There will, he confirms, be no place for the sort of light-hearted travelogues from Qatar that have been a staple of coverage of previous tournaments. The colour will instead be provided by events on the pitch which will – inevitably – become the main focus when the world class talent starts to weave its magic.
“Obviously once the football starts we will mostly be concentrating on that but we won’t be going there to do the puff pieces we would perhaps normally do in a country,” he says.
That we have arrived at this point, days from a World Cup where so many feel so conflicted, is largely down to the swamp Fifa was mired in when the host decisions were made 12 years ago.

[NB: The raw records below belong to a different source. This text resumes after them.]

O 0.696 0.125 8.813
Ga 2.625 0.051 8.782
O 8.4 1.237 8.807
In 0.585 4.579 8.844
O 5.665 3.795 8.998
O 9.779 9.196 9.04
In 5.138 11.422 9.049
O 11.692 11.379 9.041
Ga 10.466 5.052 9.107
O 7.12 6 9.13
In 3.673 3.359 9.277
In 8.659 7.483 9.294
O 8.751 11.529 9.538
In 10.243 12.98 9.5
O 9.201 3.773 9.627
In 6.577 1.922 9.675
O 3.732 6.591 9.754
O 12.015 4.277 10.077
Ga 11.013 9.998 10.079
O 0.784 6.326 10.162
Ga 1.146 9.716 10.223
O 3.501 12.285 10.171
Ga 4.172 8.425 10.291
O 6.283 12.824 10.429
O 10.293 6.447 10.492
O 5.237 9.96 10.543
O 2.161 4.017 10.616
O 4.66 2.151 10.744
O 12.594 8.979 10.665
Ga 0.387 13.077 10.693
Ga 2.42 5.895 10.88
O 1.74 1.122 11.032
O 2.425 8.668 10.99
In 6.463 5.941 11.058
Ga 7.878 12.127 11.064
O 11.797 0.306 11.194
In 12.23 6.859 11.24
O 7.877 7.68 11.264
O 0.978 11.293 11.305
O 9.145 0.293 11.432
Ga 8.83 3.543 11.446
O 7.143 2.9 11.461
In 4.548 0.227 11.585
O 5.16 7.573 11.739
O 10.793 10.591 11.8
Ga 1.947 2.683 11.899
Ga 11.978 3.74 11.867
In 6.475 9.202 12.021
O 10.419 2.761 12.073
O 5.071 4.85 12.07
O 7.804 10.735 12.217
O 8.449 5.209 12.328
Ga 9.243 6.944 12.315
Ga 10.552 0.89 12.425
Ga 5.326 3.004 12.432
O 2.732 6.341 12.577
O 10.933 7.801 12.686
O 0.346 3.004 12.763
O 11.936 5.341 12.759
Ga 2.224 11.411 12.783
Ga 2.458 8.186 12.894
In 12.566 10.079 12.866
O 3.37 2.723 13.048
O 5.601 1.193 13.091

A periodic cell (Ga48HIn24O108, charge +1), relaxed in r2SCAN:
181
Lattice="13.1035 0 0 0 13.1035 0 0 0 13.1035" pbc="T T T"
O 3.206 12.852 0.02
O 3.219 9.966 0.058
In 9.39 10.294 0.23
Ga 4.568 6.162 0.287
O 0.711 8.391 0.493
O 8.701 8.315 0.656
O 6.502 6.492 0.869
H 13.078 11.354 0.873
O 11.565 10.714 0.965
O 0.932 11.592 1.015
Ga 3.212 1.246 1.086
O 5.993 3.498 1.143
O 6.048 9.424 1.064
O 10.559 0.697 1.201
O 8.561 2.799 1.191
In 7.768 4.804 1.288
O 3.658 7.757 1.25
In 6.905 1.57 1.548
Ga 11.72 5.215 1.482
Ga 0.424 3.037 1.608
Ga 7.133 8.048 1.646
Ga 4.281 9.487 1.578
O 11.639 3.268 1.693
O 9.768 5.458 1.796
Ga 10.114 2.357 2.039
O 4.233 5.367 1.977
O 9.191 11.157 2.039
O 1.674 1.802 2.067
O 0.435 4.756 2.285
Ga 0.412 7.893 2.282
O 11.943 6.892 2.382
In 11.02 12.078 2.431
O 6.907 12.871 2.534
O 4.159 0.967 2.59
Ga 5.18 3.905 2.786
O 3.296 10.192 2.944
Ga 3.546 6.785 2.985
In 1.36 11.111 3.001
O 1.707 6.931 3.222
In 9.959 6.882 3.251
O 7.831 7.659 3.309
O 0.153 9.417 3.298
Ga 8.112 11.81 3.34
O 6.842 4.873 3.436
O 4.884 8.173 3.508
O 12.714 12.428 3.457
O 6.371 2.317 3.627
Ga 2.792 1.601 3.766
O 9.563 2.37 3.811
O 3.682 3.329 3.753
Ga 0.592 5.525 4.012
O 2.136 12.75 3.986
In 5.569 0.354 4.068
O 7.371 10.364 4.198
O 9.719 12.404 4.256
In 6.194 6.676 4.44
O 10.11 8.625 4.356
Ga 4.273 9.646 4.54
O 4.233 5.997 4.631
In 7.81 3.335 4.738
O 1.271 1.877 4.833
O 4.899 11.484 4.789
Ga 0.377 0.194 4.888
O 12.407 4.168 4.894
Ga 8.333 8.918 4.864
O 9.909 5.625 5.033
In 12.067 8.996 4.962
O 12.747 6.843 5.091
Ga 3.587 4.409 5.248
O 1.769 4.743 5.338
O 3.989 0.994 5.367
In 10.139 1.131 5.377
O 7.147 12.851 5.426
O 2.789 9.906 5.695
Ga 0.663 3.29 5.774
O 11.623 10.904 5.766
Ga 6.474 11.063 5.801
In 3.061 12.106 5.765
O 7.564 7.488 5.882
Ga 9.916 11.399 5.894
O 12.106 1.001 5.985
O 5.605 9.319 5.956
Ga 11.389 5.091 6.109
O 7.357 4.777 6.312
Ga 8.679 6.067 6.339
O 1.004 12.296 6.33
O 8.609 2.165 6.413
O 8.701 10.114 6.371
O 4.697 3.693 6.511
Ga 0.366 7.167 6.806
Ga 4.553 1.874 6.871
O 12.892 8.888 6.881
O 9.512 12.793 7.002
Ga 7.66 0.409 7.15
O 2.151 7.46 7.217
O 5.118 6.515 7.263
O 10.645 3.926 7.404
Ga 5.776 8.284 7.447
Ga 2.652 9.273 7.392
In 12.949 10.981 7.428
O 12.557 5.748 7.53
O 0.475 2.867 7.556
O 6.036 1.212 7.701
O 6.747 11.452 7.665
O 3.639 12.073 7.714
Ga 12.694 1.272 7.769
Ga 6.19 4.991 7.755
O 9.72 6.346 7.763
Ga 3.394 6.341 7.969
Ga 9.557 2.54 8.135
O 2.586 4.719 8.083
O 3.202 1.696 8.167
Ga 8.258 10.254 8.225
O 4.206 8.96 8.394
O 7.136 8.792 8.534
O 1.531 10.199 8.538
O 11.09 1.485 8.613
O 0.664 0.068 8.818
O 8.399 1.18 8.84
O 9.792 9.148 8.786
Ga 2.613 0.078 8.865
In 0.607 4.532 8.87
O 5.681 3.803 9.015
Ga 10.478 5.007 8.997
O 11.67 11.38 9.036
O 7.125 6.003 9.105
In 5.11 11.384 9.056
In 8.687 7.447 9.239
In 3.685 3.366 9.305
In 10.216 12.949 9.509
O 9.197 3.748 9.586
O 8.735 11.447 9.57
In 6.586 1.933 9.684
O 3.739 6.592 9.771
Ga 10.958 9.918 9.913
O 12.037 4.242 10.111
O 0.814 6.327 10.111
Ga 1.143 9.742 10.24
O 3.474 12.237 10.225
O 10.282 6.359 10.3
Ga 4.173 8.42 10.318
O 6.26 12.84 10.374
O 12.583 8.938 10.538
O 2.154 4.01 10.646
O 5.234 9.957 10.586
Ga 0.355 13.046 10.711
O 4.659 2.143 10.76
O 1.738 1.117 10.936
Ga 2.419 5.894 10.898
O 2.416 8.676 11.013
Ga 7.828 12.137 11.035
In 6.525 5.924 11.071
In 12.165 6.639 11.134
O 11.773 0.285 11.234
O 7.926 7.725 11.244
O 0.944 11.292 11.342
Ga 8.854 3.591 11.424
O 9.128 0.251 11.459
O 7.156 2.956 11.459
In 4.567 0.201 11.605
O 10.557 10.364 11.623
O 5.168 7.561 11.771
Ga 1.962 2.635 11.896
Ga 12.008 3.629 11.883
In 6.505 9.193 12.037
O 10.4 2.737 12.083
O 5.067 4.857 12.063
O 8.472 5.274 12.292
O 7.651 10.885 12.328
Ga 5.328 3.009 12.439
Ga 9.274 7.056 12.39
Ga 10.52 0.874 12.456
O 10.998 7.672 12.549
O 2.72 6.348 12.595
In 12.182 9.404 12.652
O 0.354 2.855 12.788
O 12.039 5.234 12.757
Ga 2.182 11.415 12.761
Ga 2.448 8.194 12.91
O 5.661 1.186 13.064
O 3.373 2.697 13.061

Lineker was in Zurich canvassing votes for England’s doomed 2018 bid when Sepp Blatter tore asunder the envelope that prised open the Pandora’s Box we are now dealing with. He was open mouthed back then and time has not diluted his objections to Qatar being awarded the honour.
Lineker took his own stand of sorts when he declined Fifa’s invitation to host the final draw in Doha over the summer. “I thought that would make me hypocritical,” Lineker explains.
“It would probably be seen as me supporting this World Cup and we knew it was won by corruption.”
That even Lineker has struggled with the build-up to this tournament tells its own story. A self-confessed World Cup obsessive, he has an encyclopedic knowledge of its history even though – he abruptly admits – “my memory is shit”. He hopes the hype and excitement will start to build after this weekend’s Premier League games are finished.
“But I haven’t felt quite the same about this one. I’m a little queasy about it,” he says. “The human rights, the deaths building the stadiums, the homophobia in their laws, none of it sits right.
“But this is not a one-off, it has happened before. You go back to 1934 and Mussolini tried to use the World Cup to promote fascism. I remember the military junta in 1978 which was awful and a terrible backdrop to that World Cup. More recently in Brazil there were demonstrations with people saying we shouldn’t be spending this money on stadiums when our social care system is broken and even in 2018 Russia had invaded Ukrainian Crimea before the tournament.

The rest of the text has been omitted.